* What the task requires: Go through the data and copy each line where the word "diffraction" shows up.

(Saved entries)
━━━━━━━━

Calculations on tetragonal Tl2MnSnTe4 (space group I-42m, No. 121) with r²SCAN yield a formation energy of -0.40 eV/atom. With r²SCAN, we obtain for NiMnS2 (space group P-3m1) a formation energy of -0.79 eV/atom. Calculations on NaLiAl2Te4 (space group I-4) with HSE yield a formation energy of -0.83 eV/atom. Calculations on monoclinic CuSi2P3 (space group Cc, No. 9) (spin-restricted) with r²SCAN yield a formation energy of -0.28 eV/atom. With HSE, we obtain for tetragonal CsMnTe2 (space group I-4m2, No. 119) a formation energy of -0.73 eV/atom. Calculations on monoclinic Pt3Sc2S6 (space group C2/m, No. 12) with r2SCAN+D4 yield a formation energy of -1.09 eV/atom. With r²SCAN, we obtain for HgV4O8 (space group I4/m) a formation energy of -2.38 eV/atom. With r²SCAN, we obtain for TiFeH2 (space group Cmmm) a formation energy of -0.25 eV/atom. Calculations on rhombohedral Os3IrAlSi3 (space group R3, No. 146) (spin-restricted) with r2SCAN+rVV10 yield a formation energy of -0.45 eV/atom. Calculations on CsAu(OH)4 (space group Amm2) with r2SCAN+rVV10 yield a formation energy of -1.06 eV/atom. With r2SCAN+U, we obtain for Na5Fe3O8 (space group P-1) a formation energy of -1.66 eV/atom. Calculations on hexagonal LaCuSi (space group P63/mmc, No. 194) with GGA-PBEsol yield a formation energy of -0.62 eV/atom. With r²SCAN, we obtain for orthorhombic Y2Si2O7 (yttrium pyrosilicate) (space group Pnma, No. 62) a formation energy of -3.50 eV/atom. Calculations on orthorhombic KCoCl4 (space group F222, No. 22) with r2SCAN+U yield a formation energy of -1.17 eV/atom. With HSE, we obtain for monoclinic SrSc2F8 (space group C2/m, No. 12) a formation energy of -4.10 eV/atom. With GGA-PBE, we obtain for monoclinic BaCrO4 (barium chromate) (space group P21/m, No. 11) (spin-restricted) a formation energy of -2.42 eV/atom. When BaCrO4 (Pnma) is measured, the formation enthalpy is -1428 kJ/mol (298 K). With r2SCAN+rVV10, we obtain for trigonal Pb2SeF2 (space group P-3m1, No. 164) a formation energy of -1.76 eV/atom. With GGA-PBE, we obtain for orthorhombic Be(BH4)H (space group I212121, No. 24) a formation energy of -0.09 eV/atom. With r2SCAN+U, we obtain for monoclinic MnNb3O6 (space group C2/m, No. 12) a formation energy of -2.62 eV/atom. With r²SCAN, we obtain for orthorhombic Mg2FeGa3S8 (space group Imm2, No. 44) a formation energy of -0.92 eV/atom. With r²SCAN, we obtain for hexagonal Ce2RuAl3 (space group P63/mmc, No. 194) a formation energy of -0.57 eV/atom. With r2SCAN+U, we obtain for orthorhombic SrMnTc2O6 (space group Pmc21, No. 26) a formation energy of -2.14 eV/atom. With GGA-PBE, we obtain for LaCuO (space group I4/mmm) a formation energy of -1.35 eV/atom. Calculations on Mg2Pt2Zn (space group I4/mmm) with r²SCAN yield a formation energy of -0.64 eV/atom. With r2SCANh, we obtain for orthorhombic CoF3 (cobalt(III) fluoride) (space group C2221, No. 20) a formation energy of -2.30 eV/atom. As measured, CoF3 (R-3c) has a formation enthalpy of -187 kcal/mol, or -2.03 eV/atom (single crystal, 298 K). With r²SCAN, we obtain for monoclinic NaO2 (sodium superoxide) (space group P21/c, No. 14) a formation energy of -0.85 eV/atom. In experiments on NaO2 (cubic, Fm-3m), the formation enthalpy is -260 kJ/mol (298 K). Calculations on cubic K3Pb13 (space group Fm-3, No. 202) with r²SCAN yield a formation energy of -0.03 eV/atom. Calculations on trigonal BaTiO3 (BTO) (space group P-3m1, No. 164) with r²SCAN yield a formation energy of -3.37 eV/atom. When BaTiO3 (P4mm) is measured, the formation enthalpy is -1659.8 kJ/mol (298 K). Calculations on orthorhombic BiMg2VO6 (space group Cmcm, No. 63) with r2SCAN+rVV10 yield a formation energy of -2.52 eV/atom. Calculations on Ba2AuIrO6 (space group I4/m) with r²SCAN yield a formation energy of -1.63 eV/atom. Calculations on hexagonal Y2TcOs3 (space group P63/mmc, No. 194) with r²SCAN yield a formation energy of -0.30 eV/atom. Calculations on Rh4AsTe7 (space group R3) with optB86b-vdW yield a formation energy of -0.39 eV/atom.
First-principles data

HgCd2S2Se (space group R3m) | optB88-vdW | formation energy: -0.5 eV per atom
HgCd2S2Te (space group P3m1) | PET-MAD-S 1.6 (machine-learned potential) (remark: without LO-TO splitting) | highest-frequency Γ mode without LO–TO splitting: 285 cm-1
MgAg2Cu (space group I4/mmm), -2.4% biaxial strain in the (110) plane | r2SCAN+SOC | density of states within about 0.2 eV of the Fermi energy: 0.280 states/eV per atom | mean Fermi velocity ⟨v_F⟩: 12.60 10⁵ m/s | strain energy E_s: 8.348 meV/atom | average in-plane stress (tensile positive): -3.699 GPa
Ag2PS4 (space group I-42m) | HSE06 hybrid DFT (remark: doubtful: it includes the strain energy of another functional's geometry) | formation energy: -0.2 eV per atom
Ag2CdSnSe4 (space group I-42m), +4.5% biaxial strain in the (110) plane | GAM | lowest optical phonon frequency at Γ (imaginary shown as negative): 32.77 cm-1
Rb2InScS4 (space group P2/m), on the lattice of Rb2YScS4 | DFT (PBEsol) | lowest optical phonon frequency at Γ (imaginary shown as negative): 58.88 cm-1 | average ε_∞: 5.929 | zero-frequency electronic refractive index (directional average): 2.435
tetragonal germanium(IV) oxide, +5.4% shear strain between [001] and [100] | rigid-ion Morse (force field) (remark: without LO-TO splitting) | highest-frequency Γ mode without LO–TO splitting: 980 cm-1 [measured: unstrained GeO2 (rutile, P42/mnm): highest zone-centre phonon 870 cm⁻¹ (single crystal, B2g, Raman)]
L12 TaIr3 (space group Pm-3m) | rMS-RPBEl | V/N: 15 Å³/atom [measured: volume 14.67 Å³/atom (diffraction)]
V3CrB8 (space group P6/mmm) | HSE06 hybrid DFT | net magnetic moment μ: 0.1 μB/atom
BeHgZn3S5 (space group R3m) | HSE06 hybrid DFT | V/N: 20 Å³/atom
GdIr2Si2 (space group I4/mmm) | mBEEF | calculated bandgap energy: 0.0 eV
AlZn2SbSO5 (space group P1) | MACE-MPA-0+D3(BJ) (machine-learned potential) | lowest optical phonon frequency at Γ (imaginary shown as negative): 82.55 cm-1
NaZnP (space group P-6m2) | r2SCAN meta-GGA | direction-averaged lattice contribution to the thermal conductivity at room temperature: 2.770 W/(m K) | κ_L perpendicular to c at room temperature: 3.402 W/(m K) | κ_ph ∥ c at room temperature: 1.504 W/(m K) | direction-averaged lattice contribution to the thermal conductivity at room temperature with every element isotopically pure: 2.796 W/(m K)
trigonal Se (space group P3121), -1.5% biaxial strain in the (10-10) plane | HSE06+D3 | V/N: 29 Å³/atom [measured: unstrained Se (P3121): volume 26.10 Å³/atom (diffraction)]
SrZn2GeP (space group I4mm) | SCAN | density of states within about 0.2 eV of the Fermi energy: 0.180 states/eV per atom
InAlN2 (space group R-3m), +3.6% biaxial strain in the (0001) plane | PET-OMAD-S+D3(BJ) (machine-learned potential) | V/N: 11 Å³/atom
TiMoRu6 (space group P4/mmm) | PET-OMat-S (machine-learned potential) | formation energy: -0.1 eV per atom
Ba4Hf3O10 (space group I4/mmm) | MACE-MPA-0+D3(BJ) (machine-learned potential) | lowest optical phonon frequency at Γ (imaginary shown as negative): 50.93 cm-1
Ta3Nb5Au2 (space group Amm2), at 4 GPa | DFT (PBEsol) | density of states within about 0.2 eV of the Fermi energy: 0.891 states/eV per atom
TiPt2 (space group I4/mmm) | PET-OMat-S (machine-learned potential) (remark: without LO-TO splitting) | highest-frequency Γ mode without LO–TO splitting: 184 cm-1
SrMoF6 (space group P312), +1.6% biaxial strain in the (11-20) plane, other dimensions held | r2SCAN meta-GGA (remark: doubtful: the cells may differ in a second way, such as a distortion that only some of them made, so their differences needn't come from the stated change) | lowest optical phonon frequency at Γ (imaginary shown as negative): 49.81 cm-1
La2Sc4In3Ga3 (space group I4/mmm) | SG4 | V/N: 22 Å³/atom
Mn2FeIn (space group F-43m) | mBEEF (remark: not the ground state) | density of states within about 0.2 eV of the Fermi energy: 0.971 states/eV per atom | mean Fermi velocity ⟨v_F⟩: 3.048 10⁵ m/s | spin polarization around the Fermi energy: -67.38 % | largest single-site spin moment (m_max): 3.914 Bohr magnetons
Ir3In2Al (space group P4/mmm), +3.6% biaxial strain in the (001) plane | r2SCAN meta-GGA | lattice constant a: 3.126 Å | c-axis length: 9.849 Å | ρ_calc: 14.38 g/cm3 | nearest-neighbor distance averaged over all atoms: 2.718 Å | shortest center-to-vertex distance in the Al coordination polyhedron: 2.637 Å | largest Al–ligand distance in the first coordination shell: 2.637 Å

━━━━━━━━

* Your solution:
L12 TaIr3 (space group Pm-3m) | rMS-RPBEl | V/N: 15 Å³/atom [measured: volume 14.67 Å³/atom (diffraction)]
trigonal Se (space group P3121), -1.5% biaxial strain in the (10-10) plane | HSE06+D3 | V/N: 29 Å³/atom [measured: unstrained Se (P3121): volume 26.10 Å³/atom (diffraction)]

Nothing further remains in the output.